Transcoding: Beyond the Basics
Presented by: Deborah Goldsmith - Apple Computer, Inc.
Intended Audience: |
Managers, Software Engineers, Systems Analysts |
Session Level: |
Beginner, Intermediate |
Initially, conversion of text from one character encoding to another - and in
particular between Unicode and other encodings - may seem straightforward: Just convert
characters in one encoding into the equivalent character - if there is one - in another
encoding. However, there are many subtle issues involved in deciding when characters in
different encodings are equivalent:
- Similar characters in different encodings may have a different range of meanings, or
different properties.
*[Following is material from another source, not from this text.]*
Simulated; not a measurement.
{"formula": "CdZnGe2As4", "space_group": "I-4", "property": "phonon spectrum", "method": {"name": "harmonic phonons by finite displacements in r²SCAN", "program": "The DFT code for the forces and phonopy 4.13 for the interpolation, with our own scripts for the force constants and sums", "known_error": "In our tests of r²SCAN on insulators without moments, the highest optical frequency at Γ, without any longitudinal shift, was typically 1.3% from the measured one (91 crystals) and the entropy at 298 K 1.2% (62), with nine in ten within about 6 and 4%, but one soft polar mode was 30% too low."}, "notes": ["The force constants are from frozen waves at 4 distinct wavevectors, on a superlattice that is at least 11 Å across.", "The LO–TO splitting is from Born charges and ε∞ found by perturbation theory with r²SCAN.", "The optical frequencies at Γ are without the shift of the longitudinal modes.", "The sums over the modes are given whether or not the crystal survives to each temperature, and leave out anharmonicity and thermal expansion.", "An instability between the calculated wavevectors could be missed, as could a weak one to a uniform strain.", "The Debye temperature is that of a Debye spectrum with the same mean frequency, and can lie far from the usual one, which rests on the sound waves.", "The dispersion's lines are in the reciprocal axes of the conventional cell, and run from Γ up to the wave that doubles the primitive cell. A point with * is interpolated, which is least sure for the lowest branches, and can make a real mode imaginary. At ζ = 0 the longitudinal modes have their shift for that direction.", "Wavevectors q are in the reciprocal axes of the conventional cell."], "caution": "The crystal's structure or ground state is in some doubt; see the notes after the results.", "structure": {"cell": {"a": 5.818, "c": 11.29}, "sites": [["Cd", "2a", 0, 0, 0], ["Zn", "2c", 0, 0.5, 0.25], ["Ge", "2b", 0, 0, 0.5], ["Ge", "2d", 0, 0.5, 0.75], ["As", "8g", 0.2352, 0.2386, 0.6298]], "relaxed_in": "r²SCAN", "starting_structure": "a calculated one from the Open Quantum Materials Database"}, "values": {"has_imaginary_modes": false, "highest_frequency_cm-1": 276, "optical_frequencies_at_gamma_cm-1": [58, 58, 78, 94, 102, 102, 169, 169, 186, 194, 203, 208, 213, 213, 222, 248, 250, 250, 265, 265, 267], "highest_longitudinal_frequency_at_gamma_cm-1": 276, "frequencies_at_zone_boundary_cm-1": {"q = (1/2, 1/2, 0)": [48, 50, 53, 57, 62, 67, 91, 93, 144, 146, 176, 183, 196, 204, 209, 213, 219, 219, 251, 255, 259, 263, 265, 269], "q = (0, 0, 1)": [50, 50, 61, 63, 63, 76, 76, 78, 122, 124, 182, 182, 207, 211, 211, 212, 215, 218, 256, 256, 258, 269, 269, 270], "q = (1/2, 0, 1/2)": [53, 58, 64, 72, 78, 87, 98, 99, 122, 127, 160, 164, 192, 196, 210, 217, 219, 222, 241, 256, 260, 263, 269, 272]}, "dispersion_cm-1": {"(ζ, 0, 0)": {"ζ = 0": [0, 0, 0, 58, 58, 78, 94, 102, 102, 169, 171, 186, 194, 203, 208, 213, 215, 222, 248, 250, 251, 265, 267, 276], "ζ = 1/4*": [35, 39, 57, 63, 64, 79, 89, 101, 103, 158, 163, 187, 192, 200, 204, 214, 217, 222, 245, 254, 254, 263, 269, 274], "ζ = 1/2*": [52, 61, 62, 70, 82, 88, 95, 97, 115, 142, 149, 172, 183, 202, 209, 217, 221, 223, 241, 256, 260, 263, 269, 272], "ζ = 3/4*": [54, 57, 62, 71, 75, 79, 82, 84, 126, 130, 162, 177, 191, 207, 213, 216, 220, 223, 249, 257, 260, 264, 269, 271], "ζ = 1": [50, 50, 61, 63, 63, 76, 76, 78, 122, 124, 182, 182, 207, 211, 211, 212, 215, 218, 256, 256, 258, 269, 269, 270]}, "(ζ, ζ, 0)": {"ζ = 0": [0, 0, 0, 58, 58, 78, 94, 102, 102, 169, 171, 186, 194, 203, 208, 213, 215, 222, 248, 250, 251, 265, 267, 276], "ζ = 1/8*": [23, 27, 43, 59, 63, 78, 90, 101, 103, 163, 168, 190, 195, 199, 204, 214, 215, 223, 247, 251, 253, 265, 267, 275], "ζ = 1/4*": [42, 51, 57, 60, 77, 82, 88, 94, 100, 159, 166, 187, 191, 197, 207, 213, 217, 222, 247, 253, 256, 264, 267, 272], "ζ = 3/8*": [51, 53, 56, 58, 72, 73, 82, 98, 120, 160, 172, 180, 191, 204, 212, 213, 216, 219, 249, 255, 257, 265, 267, 268], "ζ = 1/2": [48, 50, 53, 57, 62, 67, 91, 93, 144, 146, 176, 183, 196, 204, 209, 213, 219, 219, 251, 255, 259, 263, 265, 269]}, "(0, 0, ζ)": {"ζ = 0": [0, 0, 0, 58, 58, 78, 94, 102, 102, 169, 169, 186, 194, 204, 208, 213, 213, 228, 249, 250, 250, 265, 265, 273], "ζ = 1/4*": [16, 16, 31, 59, 59, 76, 92, 98, 98, 172, 172, 188, 191, 196, 212, 212, 216, 227, 250, 251, 251, 266, 266, 273], "ζ = 1/2*": [31, 31, 58, 61, 61, 75, 86, 89, 89, 171, 177, 177, 194, 201, 212, 212, 220, 225, 253, 253, 253, 267, 267, 272], "ζ = 3/4*": [44, 44, 62, 62, 62, 80, 80, 80, 96, 148, 181, 181, 202, 207, 211, 211, 219, 221, 255, 255, 256, 268, 268, 271], "ζ = 1": [50, 50, 61, 63, 63, 76, 76, 78, 122, 124, 182, 182, 207, 211, 211, 212, 215, 218, 256, 256, 258, 269, 269, 270]}}, "density_of_states": {"bin_width_cm-1": 20, "percent_of_modes": [0, 1, 10, 12, 10, 2, 2, 5, 7, 6, 14, 5, 12, 13]}, "mean_frequency_cm-1": 166, "mean_frequency_by_element_cm-1": {"Cd": 107, "Zn": 141, "Ge": 187, "As": 177}, "debye_temperature_of_the_mean_frequency_K": 318, "widest_gap_cm-1": 13, "branch_groups": [{"branches": 18, "range_cm-1": [0, 228], "kinetic_energy_percent": {"As": 51, "Cd": 17, "Ge": 16, "Zn": 16}}, {"branches": 6, "range_cm-1": [241, 276], "kinetic_energy_percent": {"Ge": 51, "As": 48}}], "zero_point_energy_meV_per_atom": 30.9, "vibrational_free_energy_meV_per_atom": {"50 K": 30, "100 K": 26, "200 K": 5, "298 K": -26, "600 K": -165, "1000 K": -408}, "vibrational_entropy_J_per_K_mol_atoms": {"50 K": 4.7, "100 K": 12.7, "200 K": 25.9, "298 K": 35.0, "600 K": 51.9, "1000 K": 64.5}, "isochoric_heat_capacity_J_per_K_mol_atoms": {"50 K": 7.8, "100 K": 15.7, "200 K": 21.8, "298 K": 23.4, "600 K": 24.5, "1000 K": 24.8}, "isochoric_specific_heat_at_298_K_J_per_g_K": 0.301, "mean_on_site_force_constant_N_per_m": {"Cd": 102, "Zn": 92, "Ge": 179, "As": 161}, "rms_displacement_along_one_axis_at_298_K_Å": {"Cd": 0.118, "Zn": 0.114, "Ge": 0.092, "As": 0.095}, "rms_displacement_along_one_axis_at_0_K_Å": {"Cd": 0.044, "Zn": 0.049, "Ge": 0.041, "As": 0.042}, "rms_displacement_by_axis_at_298_K_Å": {"Cd": {"c": 0.122, "perpendicular to c": 0.116}, "Zn": {"c": 0.115, "perpendicular to c": 0.114}, "Ge": {"c": 0.089, "perpendicular to c": 0.093}, "As": {"c": 0.096, "perpendicular to c": 0.094}}}, "ground_state": {"method": "r²SCAN", "program": "dft", "energy_above_hull_meV_per_atom": 10, "magnetic_order": "none"}, "notes_on_the_results": {"notes": ["The zone's boundary is listed only where a wave doubles the cell. The softest mode there has 50% of its kinetic energy on Cd, 36% on As and 10% on Ge, and moves the atoms mostly perpendicular to c. Cd moves furthest.", "The remaining notes are on the crystal's structure and ground state.", "In r²SCAN, a gap as narrow as this crystal's is often half the real one, or less."]}, "run_times": {"this_property": ["r²SCAN single point (8 atoms, 288 k-points): 29 s on 4 vCPUs (AMD EPYC).", "r²SCAN single point, 58 runs: from 13 s (8 atoms, 288 k-points) to 45 s (16 atoms, 144 k-points) on 16 vCPUs (AMD EPYC), summing to 29 min.", "r²SCAN DFPT permittivity and Born charges with their ground state (8 atoms, 200 k-points, further k-points of its own for the field's response): 2.9 min on 16 vCPUs (AMD EPYC).", "phonopy, phonon spectrum and thermal properties from given force constants (8 atoms): 3 s on 4 vCPUs (Intel Xeon).", "phonopy, phonon density of states from given force constants (8 atoms): 2 s on 4 vCPUs (Intel Xeon).", "phonopy, phonon dispersion from given force constants (8 atoms): 1 s on 4 vCPUs (Intel Xeon).", "Together these used 8.5 vCPU-hours."]}}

One encoding may use a single character to represent a range of
meanings that another encoding uses two or three different characters to represent, or a
particular character that is in both encodings may have different directional properties
in the two different encodings.
- Information that is explicit in one encoding may be implicit in another, where it
may depend on context or other state.
- The requirements for how close an equivalence is required often depend on the
purpose of a particular transcoding operation, and may range from "identity" (subject to
the caveats mentioned above), through canonical, compatibility, or other semantic
equivalence, all they way to mere graphic similarity. Encoding conversions need to
handle different types of equivalence to properly handle different types of clients.
This talks describes many such issues, and presents techniques for handling them.
|